Tuesday, December 27, 2011

Silly comparison

I have a colleague/friend, AH, who originates from Northwest China. She grew up experiencing harsh sub-zero winters and dessert-like hot summers. I have known her for a year, having been introduced by a mutual acquaintance at the acquaintance's home in December 2010.

During spring this year, we were both involved in a theatre project. On the days when her then-boyfriend was not available to drive her home, we often waited together for the bus to the train station after rehearsals. That was when AH started teasing me about my layers of clothes to keep me warm whereas she survived with just a T-shirt, a light hoodie, a mini-skirt and leggings. Initially, I guessed, it was pretty much to break the silence and to keep the conversation going, sometimes between just the 2 of us, sometimes with another friend present. She would repeat the joke almost every time we waited for the bus together. This continued throughout spring into summer when she joined my workplace, repeating the same teasing at our workplace's break-room. By then, the joke was beginning to wear thin and (IMHO) her tone grew less jovial and edged slightly towards denigrating. I got a reprieve from the stale joke when AH returned to China for a few months' break from summer to autumn.

When winter came round, AH re-started her teasing about my layers of clothes. This time round, she almost always ended with a smirk. E.g. One day last week, AH wore culottes, leggings and a long-sleeved sweater at work. [Outside the store, the temperature ranged from 0 to 7 degree Celsius. At that time, my young colleagues were typically wearing sweatshirts, light hoodies and jeans while working in the store. AH had the privilege of being chauffeured door-to-door by her boyfriend, and thus did not have to wait in the cold for public transport unlike many of our colleagues.] By chance, we were both in the breakroom together with a managerial colleague (who is a Vancouverite).
AH having noticed my layers of clothing, asked, "How many layers of clothes are you wearing?"

I replied matter-of-factly, "3 on top and 3 at the bottom."

AH smirked. The managerial colleague followed suit and gave a "this-is-silly" smirk.

WHAT THE EXERCISE ASKS.
Use the blog post on a colleague's teasing about layers of clothes to answer these questions.
1. In what month and year were the writer and AH introduced?
2. What were the writer and AH both involved in during spring?
3. How many layers did the writer report wearing when AH asked in the breakroom?

DATASET EXCERPT.
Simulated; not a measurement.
{"formula": "AgPdZr2F11", "space_group": "C2/m", "property": "pair of antisites", "of": {"defect": "Ag and Pd on each other's sites", "charge": 0}, "method": {"name": "r²SCAN supercell, relaxed in a fixed cell", "program": "dft", "known_error": "It wasn't checked against measurement; in our tests larger cells changed it by up to 0.52 eV, and may change it by more where the two atoms aren't neighbours or leave their sites."}, "notes": ["Two nearby atoms of unlike elements, from among Ag, Pd and Zr, were exchanged in an antiferromagnetic supercell of 90 atoms that repeats every 10.5 Å, and all atoms were relaxed in the fixed cell.", "Only the neutral defect was calculated, though in a crystal with a gap a charged one may cost less.", "The remaining notes are on the crystal's structure and ground state.", "r²SCAN can choose the wrong magnetic order, or give one to a crystal that really has none."], "caution": "The crystal's structure or ground state is in some doubt; see the notes after the results.", "values": {"energy_to_exchange_two_nearby_atoms_eV": 1.1}, "structure": {"cell": {"a": 9.461, "b": 6.992, "c": 7.842, "beta": 116.26}, "sites": [["Ag", "2a", 0, 0, 0], ["Pd", "2c", 0, 0, 0.5], ["Zr", "4i", 0.4931, 0, 0.7638], ["F", "2d", 0, 0.5, 0.5], ["F", "4g", 0, 0.3361, 0], ["F", "4i", 0.2555, 0, 0.6539], ["F", "4i", 0.2767, 0, 0.1078], ["F", "8j", 0.0171, 0.2151, 0.3081]], "relaxed_in": "r²SCAN", "starting_structure": "a measured one from the Crystallography Open Database"}, "ground_state": {"method": "r²SCAN", "program": "dft", "energy_above_hull_meV_per_atom": 22, "magnetic_order": "antiferromagnetic"}, "notes_on_the_results": {"notes": ["The cheapest pair is Ag–Pd (3.92 Å), whose exchange takes 1.10 eV.", "The mean distance to the atoms that were nearest to each site goes from 2.36 to 2.21 Å with Pd on Ag's site (4 F) and from 2.18 to 2.33 Å with Ag on Pd's site (6 F). The distances that shorten by 0.4 Å or more, to under 3.6 Å, are 1 F–F from 3.76 to 3.36 Å and 2 F–F from 4.04 to 3.59 Å.", "The exchanged atoms' moments: Pd +1.3 μB, against +1.5 on its own site. Each is counted in a sphere whose size follows the atom's shortest bond, so part of a change can come from that. The crystal's gap in r²SCAN is 1.39 eV, and the swap leaves 1.0 empty states about 0.1 eV above the valence band. Further empty levels lie down to about 0.3 eV under the conduction band.", "A learned potential (PET-OMat) gave DFT its first guesses, and found no other low minimum by pushing the atoms around this pair, leaving aside any in which it goes back. Also relaxed: Pd–Zr (4.08 Å), 0.88 eV higher; Pd–Zr (4.18 Å), 0.97 eV higher. Further pairs were relaxed only with that potential, which puts Ag–Zr (3.94 Å) and Ag–Zr (4.31 Å) higher, though it can misrank them.", "The remaining notes are on the crystal's structure and ground state.", "Without a U, the gap in r²SCAN of a compound with moments on an open d shell can be several times too narrow."]}, "run_times": {"this_property": ["The learned potential PET-OMat, relaxations of a supercell with an antisite pair (90 atoms, 5 defect positions): 6.8 min on 16 vCPUs (AMD EPYC).", "r²SCAN relaxation in a fixed cell, 4 runs (90 atoms, 8 k-points, spin-polarised): from 73 s to 5.7 min (both of those: 7 steps) on 16 vCPUs, summing to 11 min.", "r²SCAN single point, 15 runs (spin-polarised): from 9 s (30 atoms, 36 k-points) to 3.6 min (90 atoms, 8 k-points) on 16 vCPUs, summing to 26 min.", "Together these used 12 vCPU-hours.", "Its runs, timed or not, include those on the perfect crystal."]}}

ANSWER SECTION.
1. December 2010
2. A theatre project
3. 3 on top and 3 at the bottom